To sell, or not to sell? That is the question.

5 minute read

It’s easy to think of Marketing Automation in the context of sending emails – things like welcome messages and birthday greetings, but Marketing Automation can also be a useful tool to keep your sales team informed of potential future sales opportunity.



Using Marketing Automation it’s really easy to set up an alert, that is an automated email to yourself or your sales team, when a specific trigger action occurs. This could be a subscriber opening an email or clicking an included link to view additional content. Taken in context, both are potentially useful intelligence which can help paint a picture of and awareness of and engagement with your outbound content.

What’s the next step?

The most common question I hear from the sales team is ‘what do I do with this information?’ It’s not exactly a lead (depending on what you capture and how you qualify your leads) but it is valid information which shows interest and potential follow up opportunity.

Think of it as the body language of the sales process.

I’ve seen it done, but an immediate approach with something like ‘Hi, I see that you’ve been on our website looking at our new range of healthcare supplements…’ is perhaps a little too direct. Many consumers will find this intrusive. More importantly if your customers feel you are watching them in this way, it’s likely to change the very engagement behaviour that you are trying to encourage.

On the other hand, doing nothing (other than viewing the information purely as an FYI) seems a waste. After all, you’ve made the effort to capture and alert to this and you know these people are alive and well and are browsing your goods and services. So how do you capitalise on this in a way that is beneficial for both you and your customer?

One way is to selectively target an automated response (we’re back to email here) with information which is specifically relevant to their action. This could be after a suitable interval or simply on your next ‘scheduled’ campaign. Too targeted or explicitly referencing their previous action will put you back into unwelcome territory, but subtle guidance towards relevant information or the next step in your sales process is perfect – after all relevance is the key to engagement, and engagement leads to business.

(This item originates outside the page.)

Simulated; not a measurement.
{"step": "CH* + O* → OH* + C*", "face": "Rh(111)", "about": "Part of a network of reactions for the thermal atomic layer deposition of Rh on itself. The slab was cut from the crystal at rev-vdW-DF2's lattice (a = 3.811 Å), and is 6.6 Å thick, with its lowest 50% of atoms held. In rev-vdW-DF2's tests of this slab with Cl, CO and an adatom, a finer k-mesh than the energies' moved an energy of adsorption by up to 0.01 eV (0.6%), a wider cell (where the site was the same) by 0.04 eV (2.1%), and more held layers by 0.06 eV (3.0%), where the percentages are of those energies' mean size. The clean slab has no moment in rev-vdW-DF2, but r²SCAN+rVV10 has a magnetic state that is 3 meV an atom lower, which isn't used.", "method": "Plane-wave PAW DFT in our DFT code. rev-vdW-DF2 made the structures and vibrations, from starts that learned potentials proposed, and r²SCAN+rVV10, optB88-vdW and RPBE are single points on those structures. optB88-vdW is close kin to rev-vdW-DF2, so their agreement shows little, and RPBE has no dispersion, so it binds large fragments too weakly. A star marks what is adsorbed. Each fragment is alone in its cell on a clean face, where a film that grows is crowded and rough. Energies are electronic, with no zero-point energy unless they say so. The slab is Rh64, with its lowest 32 atoms held, in a cell of 1.01 nm² by 22.5 Å, with a dipole correction. Its k-mesh is 2×2 shifted for structures and 3×3 shifted for energies, which are extrapolated from a Gaussian smearing of 0.2 eV. Each energy had a search for lower electronic states. rev-vdW-DF2's also tested for a magnet, and the other methods have spin only where it found one. Reactants and products are each at their lowest found, and apart, from runs that aren't among those timed here. Atoms count as bonded within 1.22 times the sum of their covalent radii plus 0.1 Å, and hollows of different stacking aren't told apart.", "search": "The learned potential PET-MAD began 18 scans and 40 guesses with the bonds half made, and refined the lowest, which it also tried at 24 other places. Another learned potential climbed from 32 copies of the lowest tops. DFT tried 3 of the lowest paths, and a lower one may exist. Moves between sites and conformers are taken to be faster than the step. One calculator jumped between all these structures, which is the likely cause of any warning on its trajectory's energy.", "known_errors": ["Against 15 barriers of small molecules on Ru, Rh, Ir and NiAl, derived from measurements (three are those of functionals that match molecular beams, one of them RPBE), the mean absolute error was 0.41 eV (46% of the mean size) in rev-vdW-DF2, 0.50 (55%) in r²SCAN+rVV10, 0.35 (39%) in optB88-vdW and 0.16 (18%) in RPBE. On average rev-vdW-DF2 put the 7 from the gas 0.56 eV (77%) too low, the 5 splittings on the surface 0.29 eV (31%) too low and the 3 recombinations 0.28 eV (22%) too high. In rev-vdW-DF2, 29 differences between them of over 0.2 eV (0.87 on average) were 58% off, and 86% had the right sign. So rev-vdW-DF2 missed our pass mark (0.2 eV and 25%, with differences under 50% off and 85% right in sign). RPBE met it. Trends between faces are barely tested. No measured case had a halogen, a precursor or a large ligand, or was on Mo or a silicide.", "A random 162 steps were searched again on PET-MAD alone, about three times as hard and from another seed. In rev-vdW-DF2 its top was over 0.1 eV lower (about 14% of a typical barrier) in 24, and that much higher in 11. Only 10 of the lower ones were converged saddles that lead to the products, and those were at most 0.5 eV lower.", "As a test of the program alone, VASP made r²SCAN+rVV10 single points on the same structures for 83 steps of smaller fragments without spin. Its barriers differed from our DFT code's by a mean 0.003 eV (0.5% of their mean size), and by at most 0.01."], "outcome": "The top is a saddle that was converged on DFT's forces, with a negative curvature along its mode. DFT relaxations from its two sides gave the structures before and after it.", "top_above_the_reactants_eV": {"rev-vdW-DF2": 1.85, "r²SCAN+rVV10": 1.93, "optB88-vdW": 1.91, "RPBE": 1.89, "range": "0.08 eV, 4% of their mean size (0.08 eV without RPBE)"}, "reaction_energy_eV": {"rev-vdW-DF2": 0.57, "r²SCAN+rVV10": 0.45, "optB88-vdW": 0.61, "RPBE": 0.67, "range": "0.22 eV, 38% of their mean size (0.16 eV without RPBE)", "signs": "agree"}, "rates": {"about": "By transition-state theory, at kT/h over the highest in free energy of the top and the two sides, with no tunnelling, diffusion or count of equivalent paths. Where two fragments meet, a constant is per site, and is to be multiplied by both coverages. The adsorbate's atoms vibrate harmonically on a rigid slab, with imaginary modes and those under 50 cm⁻¹ raised to that, which understates the entropy of what is loosely bound.", "°C": [200, 300, 400], "forward": {"rev-vdW-DF2_zero_point_change_to_the_top_eV": -0.13, "rev-vdW-DF2_prefactor_over_the_top_at_300_°C_per_s": "1.4e+13", "log10_rate_constant_per_s": {"rev-vdW-DF2": [-5.3, -2.0, 0.3], "r²SCAN+rVV10": [-6.1, -2.7, -0.3], "optB88-vdW": [-5.9, -2.5, -0.1], "RPBE": [-5.7, -2.4, 0.0], "range": [0.8, 0.7, 0.6], "range_without_RPBE": [0.8, 0.7, 0.6]}}, "backward": {"rev-vdW-DF2_zero_point_change_to_the_top_eV": -0.13, "rev-vdW-DF2_prefactor_over_the_top_at_300_°C_per_s": "5.4e+12", "log10_rate_constant_per_s": {"rev-vdW-DF2": [0.5, 2.6, 4.1], "r²SCAN+rVV10": [-1.6, 0.9, 2.7], "optB88-vdW": [0.2, 2.4, 3.9], "RPBE": [1.1, 3.1, 4.6], "range": [2.7, 2.2, 1.9], "range_without_RPBE": [2.1, 1.7, 1.4]}}}, "in_rev-vdW-DF2": {"apart": {"CH*": "C to 3 Rh", "O*": "O to 3 Rh", "C*": "C to 3 Rh", "OH*": "O to 3 Rh"}, "along_the_path": {"before": {"eV_against_the_top_on_the_structures_mesh": -1.63, "parting_C1–H2_Å": 1.1, "forming_H2–O3_Å": 3.09, "bonded": "C to 3 Rh; O to 3 Rh"}, "top": {"eV_against_the_top_on_the_structures_mesh": 0.0, "parting_C1–H2_Å": 1.35, "forming_H2–O3_Å": 1.33, "bonded": "C to 3 Rh; O to 2 Rh"}, "after": {"eV_against_the_top_on_the_structures_mesh": -0.9, "parting_C1–H2_Å": 2.49, "forming_H2–O3_Å": 0.98, "bonded": "C to 3 Rh; O to 2 Rh"}}, "at_the_top": {"bonds_to_the_slab_Å": {"C1–Rh(s)": [1.92, 1.93, 2.02], "O3–Rh(s)": [1.99, 2.12]}, "own_bonds_Å": {"C1–H2": 1.35}, "bader_charge_e": -0.92, "bader_charges_e": {"C1": -0.51, "H2": 0.39, "O3": -0.8}, "work_function_eV": {"clean": 5.43, "with_it": 5.58}, "d_band_centre_of_the_bonded_atoms_when_clean_eV": -1.77, "largest_move_of_a_slab_atom_Å": 0.12, "wavenumbers_cm-1": "1653i 218 273 434 466 518 580 907 1422", "structure_Å": "C1 0.00 0.00 1.14; H2 1.11 0.22 1.88; O3 2.40 0.19 1.57; Rh(s) -1.38 -0.87 0.12; Rh(s) 1.43 -0.91 0.04; Rh(s) -0.03 1.57 0.04; Rh(s) 2.71 1.49 0.10"}}, "run_times": ["a search for a fragment's poses with the learned potential PET-MAD (66 atoms): 58 s on 16 vCPUs (AMD EPYC).", "a search for a step's saddles with the learned potential PET-MAD (67 atoms): 990 s on 16 vCPUs (AMD EPYC).", "rev-vdW-DF2 search for a saddle and its ends in our DFT code, with the learned potential PET-MAD choosing the steps, 2 runs (67 atoms): 319 to 370 s each on 16 vCPUs (AMD EPYC).", "rev-vdW-DF2 relaxation of a slab in our DFT code (64 atoms): 27 s on 16 vCPUs (AMD EPYC).", "rev-vdW-DF2 single point on a slab in our DFT code, with a search for lower electronic states, 3 runs (64 to 67 atoms): 21 to 254 s each on 16 vCPUs (AMD EPYC).", "r²SCAN+rVV10 single point on a slab in our DFT code, with a search for lower electronic states, 2 runs (64 to 67 atoms): 103 to 126 s each on 16 vCPUs (AMD EPYC).", "optB88-vdW single point on a slab in our DFT code, with a search for lower electronic states, 2 runs (64 to 67 atoms): 43 to 67 s each on 16 vCPUs (AMD EPYC).", "RPBE single point on a slab in our DFT code, with a search for lower electronic states, 2 runs (64 to 67 atoms): 26 to 41 s each on 16 vCPUs (AMD EPYC).", "searches for saddles and their ends with a learned potential, and not DFT (67 atoms): 11 s on one shared H100.", "rev-vdW-DF2 force constants of an adsorbate by finite differences in our DFT code (67 atoms): 227 s on 16 vCPUs (AMD EPYC)."]}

Another way is the conversation ‘drop in’. It’s usually easy to guide the direction of your next sales call and drop in conversation based on what you know about your prospect’s latest engagement behaviour. It depends on the relationship you have but again, subtlety is probably best. If you’re still worried about introducing what you know, then don’t, just use your intelligence to prioritise your calling list to those who you know are likely to be most receptive.

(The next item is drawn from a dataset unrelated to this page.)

"elastic constant C₄₄": 154, "elastic constant C₆₆": 180}, "details": {"elastic constant C₁₁": "with a, b and c as the axes of 5.00, 5.78 and 4.70 Å", "elastic constant C₁₂": "with a, b and c as the axes of 5.00, 5.78 and 4.70 Å", "elastic constant C₁₃": "with a, b and c as the axes of 5.00, 5.78 and 4.70 Å", "elastic constant C₃₃": "with a, b and c as the axes of 5.00, 5.78 and 4.70 Å", "elastic constant C₄₄": "with a, b and c as the axes of 5.00, 5.78 and 4.70 Å", "elastic constant C₆₆": "with a, b and c as the axes of 5.00, 5.78 and 4.70 Å"}, "vCPU_hours": 0.24, "longest_run": "Our DFT code, PBE relaxation in a fixed cell for the elastic constants (16 atoms, 150 k-points, 5 steps): 11 s on 16 vCPUs (Intel Xeon)"}, {"method": "PBEsol", "program": "our DFT code", "structure_from": "PBEsol", "calculation": "small strains", "values": {"bulk modulus": 228, "isotropic shear modulus": 174, "isotropic Young's modulus": 416, "isotropic Poisson's ratio": 0.197, "elastic constant C₁₁": 498, "elastic constant C₁₂": 126, "elastic constant C₁₃": 83.1, "elastic constant C₃₃": 515, "elastic constant C₄₄": 154, "elastic constant C₆₆": 180}, "details": {"elastic constant C₁₁": "with a, b and c as the axes of 4.97, 5.74 and 4.67 Å", "elastic constant C₁₂": "with a, b and c as the axes of 4.97, 5.74 and 4.67 Å", "elastic constant C₁₃": "with a, b and c as the axes of 4.97, 5.74 and 4.67 Å", "elastic constant C₃₃": "with a, b and c as the axes of 4.97, 5.74 and 4.67 Å", "elastic constant C₄₄": "with a, b and c as the axes of 4.97, 5.74 and 4.67 Å", "elastic constant C₆₆": "with a, b and c as the axes of 4.97, 5.74 and 4.67 Å"}, "vCPU_hours": 0.32, "longest_run": "Our DFT code, PBEsol relaxation in a fixed cell for the elastic constants (16 atoms, 150 k-points, 5 steps): 25 s on 16 vCPUs (Intel Xeon)"}, {"method": "PBEsol, Reuss's bound at 300 K, on the crystal relaxed again in that", "program": "Our DFT code; the learned potential PET-OMAD; the learned potential PET-MAD; the learned potential PET-OMat", "relaxed_again_from": "r²SCAN", "calculation": "quasi-harmonic phonons", "notes": ["Learned potentials only chose its wavevectors and screened its stability."], "values": {"bulk modulus": 220}, "details": {"bulk modulus": "and 228.4 at 0 K without vibrations"}, "vCPU_hours": 1.6, "longest_run": "Our DFT code, PBEsol single point (32 atoms, 36 k-points): 25 s on 4 vCPUs (AMD EPYC)"}, {"method": "revPBE", "program": "our DFT code", "structure_from": "revPBE", "calculation": "small strains", "values": {"bulk modulus": 213, "isotropic shear modulus": 170, "isotropic Young's modulus": 402, "isotropic Poisson's ratio": 0.186, "elastic constant C₁₁": 476, "elastic constant C₁₂": 112, "elastic constant C₁₃": 73.1, "elastic constant C₃₃": 488, "elastic constant C₄₄": 152, "elastic constant C₆₆": 177}, "details": {"elastic constant C₁₁": "with a, b and c as the axes of 5.02, 5.80 and 4.72 Å", "elastic constant C₁₂": "with a, b and c as the axes of 5.02, 5.80 and 4.72 Å", "elastic constant C₁₃": "with a, b and c as the axes of 5.02, 5.80 and 4.72 Å", "elastic constant C₃₃": "with a, b and c as the axes of 5.02, 5.80 and 4.72 Å", "elastic constant C₄₄": "with a, b and c as the axes of 5.02, 5.80 and 4.72 Å", "elastic constant C₆₆": "with a, b and c as the axes of 5.02, 5.80 and 4.72 Å"}, "vCPU_hours": 0.32, "longest_run": "Our DFT code, revPBE relaxation in a fixed cell for the elastic constants (16 atoms, 150 k-points, 4 steps): 25 s on 16 vCPUs (Intel Xeon)"}, {"method": "RPBE", "program": "our DFT code", "structure_from": "RPBE", "calculation": "small strains", "values": {"bulk modulus": 212, "isotropic shear modulus": 169, "isotropic Young's modulus": 400, "isotropic Poisson's ratio": 0.185, "elastic constant C₁₁": 472, "elastic constant C₁₂": 111, "elastic constant C₁₃": 72.1, "elastic constant C₃₃": 484, "elastic constant C₄₄": 151, "elastic constant C₆₆": 176}, "details": {"elastic constant C₁₁": "with a, b and c as the axes of 5.03, 5.81 and 4.73 Å", "elastic constant C₁₂": "with a, b and c as the axes of 5.03, 5.81 and 4.73 Å", "elastic constant C₁₃": "with a, b and c as the axes of 5.03, 5.81 and 4.73 Å", "elastic constant C₃₃": "with a, b and c as the axes of 5.03, 5.81 and 4.73 Å", "elastic constant C₄₄": "with a, b and c as the axes of 5.03, 5.81 and 4.73 Å", "elastic constant C₆₆": "with a, b and c as the axes of 5.03, 5.81 and 4.73 Å"}, "vCPU_hours": 0.22, "longest_run": "Our DFT code, RPBE relaxation in a fixed cell for the elastic constants (16 atoms, 150 k-points, 5 steps): 9 s on 16 vCPUs (AMD EPYC)"}], "GGAs with dispersion forces": [{"method": "BEEF-vdW", "program": "VASP 6.6.1", "structure_from": "BEEF-vdW", "calculation": "small strains", "values": {"bulk modulus": 219, "isotropic shear modulus": 178, "isotropic Young's modulus": 419, "isotropic Poisson's ratio": 0.181, "elastic constant C₁₁": 491, "elastic constant C₁₂": 116, "elastic constant C₁₃": 69.7, "elastic constant C₃₃": 508, "elastic constant C₄₄": 157, "elastic constant C₆₆": 186}, "details": {"elastic constant C₁₁": "with a, b and c as the axes of 5.00, 5.78 and 4.70 Å", "elastic constant C₁₂": "with a, b and c as the axes of 5.00, 5.78 and 4.70 Å", "elastic constant C₁₃": "with a, b and c as the axes of 5.00, 5.78 and 4.70 Å", "elastic constant C₃₃": "with a, b and c as the axes of 5.00, 5.78 and 4.70 Å", "elastic constant C₄₄": "with a, b and c as the axes of 5.00, 5.78 and 4.70 Å", "elastic constant C₆₆": "with a, b and c as the axes of 5.00, 5.78 and 4.70 Å"}}, {"method": "optB86b-vdW", "program": "VASP 6.6.1", "structure_from": "optB86b-vdW", "calculation": "small strains", "values": {"bulk modulus": 225, "isotropic shear modulus": 176, "isotropic Young's modulus": 418, "isotropic Poisson's ratio": 0.19, "elastic constant C₁₁": 498, "elastic constant C₁₂": 121, "elastic constant C₁₃": 76.8, "elastic constant C₃₃": 515, "elastic constant C₄₄": 155, "elastic constant C₆₆": 182}, "details": {"elastic constant C₁₁": "with a, b and c as the axes of 4.99, 5.76 and 4.69 Å", "elastic constant C₁₂": "with a, b and c as the axes of 4.99, 5.76 and 4.69 Å", "elastic constant C₁₃": "with a, b and c as the axes of 4.99, 5.76 and 4.69 Å", "elastic constant C₃₃": "with a, b and c as the axes of 4.99, 5.76 and 4.69 Å", "elastic constant C₄₄": "with a, b and c as the axes of 4.99, 5.76 and 4.69 Å", "elastic constant C₆₆": "with a, b and c as the axes of 4.99, 5.76 and 4.69 Å"}}, {"method": "optB88-vdW", "program": "VASP 6.6.1", "structure_from": "optB88-vdW", "calculation": "small strains", "values": {"bulk modulus": 223, "isotropic shear modulus": 178, "isotropic Young's modulus": 422, "isotropic Poisson's ratio": 0.185, "elastic constant C₁₁": 498, "elastic constant C₁₂": 118, "elastic constant C₁₃": 73.4, "elastic constant C₃₃": 517, "elastic constant C₄₄": 158, "elastic constant C₆₆": 186}, "details": {"elastic constant C₁₁": "with a, b and c as the axes of 4.99, 5.77 and 4.70 Å", "elastic constant C₁₂": "with a, b and c as the axes of 4.99, 5.77 and 4.70 Å", "elastic constant C₁₃": "with a, b and c as the axes of 4.99, 5.77 and 4.70 Å", "elastic constant C₃₃": "with a, b and c as the axes of 4.99, 5.77 and 4.70 Å", "elastic constant C₄₄": "with a, b and c as the axes of 4.99, 5.77 and 4.70 Å", "elastic constant C₆₆": "with a, b and c as the axes of 4.99, 5.77 and 4.70 Å"}}, {"method": "PBE+D3", "program": "our DFT code", "structure_from": "PBE+D3", "calculation": "small strains", "values": {"bulk modulus": 231, "isotropic shear modulus": 178, "isotropic Young's modulus": 425, "isotropic Poisson's ratio": 0.193, "elastic constant C₁₁": 506, "elastic constant C₁₂": 126, "elastic constant C₁₃": 80.5, "elastic constant C₃₃": 524, "elastic constant C₄₄": 158, "elastic constant C₆₆": 185}, "details": {"elastic constant C₁₁": "with a, b and c as the axes of 4.96, 5.73 and 4.66 Å", "elastic constant C₁₂": "with a, b and c as the axes of 4.96, 5.73 and 4.66 Å", "elastic constant C₁₃": "with a, b and c as the axes of 4.96, 5.73 and 4.66 Å", "elastic constant C₃₃": "with a, b and c as the axes of 4.96, 5.73 and 4.66 Å", "elastic constant C₄₄": "with a, b and c as the axes of 4.96, 5.73 and 4.66 Å", "elastic constant C₆₆": "with a, b and c as the axes of 4.96, 5.73 and 4.66 Å"}, "vCPU_hours": 0.3, "longest_run": "Our DFT code, PBE+D3 relaxation in a fixed cell for the elastic constants (16 atoms, 150 k-points, 5 steps): 23 s on 16 vCPUs (Intel Xeon)"}, {"method": "rev-vdW-DF2", "program": "VASP 6.6.1", "structure_from": "rev-vdW-DF2", "calculation": "small strains", "values": {"bulk modulus": 224, "isotropic shear modulus": 176, "isotropic Young's modulus": 419, "isotropic Poisson's ratio": 0.189, "elastic constant C₁₁": 498, "elastic constant C₁₂": 120, "elastic constant C₁₃": 76.0, "elastic constant C₃₃": 516, "elastic constant C₄₄": 156, "elastic constant C₆₆": 183}, "details": {"elastic constant C₁₁": "with a, b and c as the axes of 4.99, 5.76 and 4.69 Å", "elastic constant C₁₂": "with a, b and c as the axes of 4.99, 5.76 and 4.69 Å", "elastic constant C₁₃": "with a, b and c as the axes of 4.99, 5.76 and 4.69 Å", "elastic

The ideal solution is an automated lead nurturing approach. There are lots of variations but the basic approach is to score subscribers according to their sales readiness based on their behaviour. Positive buying characteristics progressively alert your sales team to sales readiness and indicate when is the optimum time and with what intelligence to step in and make a sales contact. These actions could be in relation to your emails or website activity – things like engagement profiling and Audience Insights can help here, but for a completely holistic view you should also include other activities in your buying process like attending events. Most CRM systems include lead nurturing capability but on a small scale it’s also relatively easy to administer this more manually.

Either way this gives your sales team useful information which they can monitor and act upon when they feel the time is right.

By the way – I hope you enjoyed my last post on the unusual approach of ‘Pool Flair‘ and yes, of course! Check the anagram – it WAS April 1st.